Tuesday, August 24, 2010

the boy of summer

it seems i am still getting used to this whole blogging thing and how to keep it going in a fluid motion. i have a surge of energy and pour so much of myself into it for a few days (almost to an overwhelming degree) and then i wait a few months till i write again. sigh. oh well. someday i'll figure it out. or not. we'll see. at any rate, i'm back again.
for the most part, i have been spending my time with a lovely young man....probably not the kind of young man you are thinking of- perhaps a little younger, but he has been just the young man i have needed this summer. i mean, just look at the kid- can you resist any of those looks?

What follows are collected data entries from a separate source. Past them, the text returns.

DFT results

Crystal  Space group  Case  observed  Functional  Remark  Result
SiC  P3m1  +2% biaxial strain in the (11-20) plane  unstrained SiC (6H, P63mc): hole mass = 1 m_e (single overall value)  DFT-LDA  -  harmonic mean of the directional hole effective masses 0.620 m₀
Al6Se5S  P3m1  at 0.5 GPa  -  rev-vdW-DF2  -  me* 0.43 m₀
VReFe4  F-43m  -  -  optB88-vdW  doubtful: it includes the strain energy of another functional's geometry  E_form 0.0 eV/atom
PbTe  P63/mmc  -2% uniaxial strain along [0001]  unstrained PbTe (rock salt, Fm-3m): band gap = 0.19 eV (4 K, earlier experiment)  TASK  -  calculated bandgap 0.7 eV
Sc5RhZn4  P4/mmm  -  -  DFT-LDA  doubtful: it includes the strain energy of another functional's geometry  E_form -0.5 eV/atom
Sn3Pb5O8  Cm  -  -  GW (G₀W₀@r2SCAN)  -  calculated minimum direct band gap 2.445 eV
TiMo2Se2Te4  P3m1  -  -  rVV10  -  cell volume per atom 26 Å3/atom
RbKC2  Cc  -  -  HSE  -  cell volume per atom 28 Å3/atom
C6H12N4O8Ge  P-1  -  -  r2SCAN+D3(BJ)  -  lowest zone-center optical phonon frequency (negative if imaginary) 28.37 cm⁻¹; average high-frequency dielectric constant 2.507; orientationally averaged refractive index in the long-wavelength limit 1.583
CaBi2NbO6  R3  -  -  GGA-PBEsol  -  cell volume per atom 14 Å3/atom
C18H12CuS12  P-1  -  -  HSE06+D3(BJ)  -  E_form 0.1 eV/atom
CuBSSe  Cc  at a pressure of 12 GPa  -  HSE  -  cell volume per atom 14 Å3/atom
FeCo2InN  P4/mmm  -  -  GGA-PBEsol  -  cell volume per atom 11 Å3/atom
RbPtF6  R-3m  -  -  SevenNet-l3i5 (machine-learned potential)  -  bulk modulus 14 GPa
Pb3HgZnS5  R3m  -  -  DFT-LDA  -  calculated bandgap 0.6 eV
CsMnF6  R-3m  on the lattice of CsReF6  -  r²SCAN  -  calculated bandgap 0.0 eV
Y2AsSb  P4/mmm  -  -  DFT-LDA  -  calculated bandgap 0.0 eV
TiSiC2  R3m  -  -  vdW-DF-cx  -  E_form -0.1 eV/atom
Pu  P63/m  -  -  GGA-PBEsol  doubtful  mean density of states in a window of roughly ±0.4 eV centred on EF 2.975 states/eV per atom; degree of spin polarisation around EF 46.95 %; max. atomic spin moment ms 3.118 μB
Ti6RuTeSe  P-62m  -  -  r2SCAN+SOC  -  mean density of states in a window of roughly ±0.4 eV centred on EF 0.816 states/eV per atom; energy relative to the P-6 ordering 0.928 meV/atom
Hf3W2C2N3  R3m  -  -  MACE-MPA-0 (machine-learned potential)  -  lowest zone-center optical phonon frequency (negative if imaginary) 53.55 cm⁻¹
UPt4Cu  F-43m  -  -  rVV10  doubtful: the cells may be in different spin or electronic states, so their differences needn't come from the stated change  E_form -0.5 eV/atom
Ruddlesden-Popper Sr2TiO4  I4/mmm  -  volume = 13.58 Å³/atom (diffraction)  HSE  -  cell volume per atom 14 Å3/atom
Mn2IrCo2PdGa2  P-4m2  at 8 GPa  -  r²SCAN  -  mean density of states in a window of roughly ±0.2 eV centred on EF 0.302 states/eV per atom; degree of spin polarisation around EF 39.48 %; max. atomic spin moment ms 3.482 μB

i certainly can't. don't get me wrong- we have our "up" days, and our "down" days, but i just love this little guy. see that picture of him looking out onto the water? he could sit like that for hours, just watching the boats, the ducks, the people and (sadly for our lakes) the garbage float by- just talking about it, using his imagination to carry him maybe just a few feet to a boat he sees out on the lake, or perhaps light years away to an infamous star wars planet. and on tired days (which occur much more than i would like), i will admit- his pretend games and his imagination and his constant pulling me in with a multitude of questions (often his way of conversing) are exhausting. but on those rare not-so-tired days, or those tired days in which i happen to feel a sudden burst of energy, i see what i am missing when a big part of me is simply yearning for a nap most of the day. his questions are earnest, asking for reassurance and also for understanding. his thoughts are interesting and imaginative. he remembers every little story you tell him. i just wish so badly i could be inside his brain sometimes....we're driving in my car, listening to "hip hop" of course- his first request when we enter the car- and out of the blue he asks "was your roof leaking? did the water drip on molly in her bed? did the worker guys fix it?" what in the world made him think of this story just then? i may never know. he seeks categorization in this complicated world, and i totally get that. wouldn't it be simpler if people were just "good" or "bad"? but, as i think his many questions indicate, he is starting to realize not much about the world is simple. he teaches me patience, openness, a new perspective, questioning, the power of words, the power of actions, the power of choice, imagination....
anddd with that, i will say good night. good night moon- you sure are bright and full tonight. it's reassuring.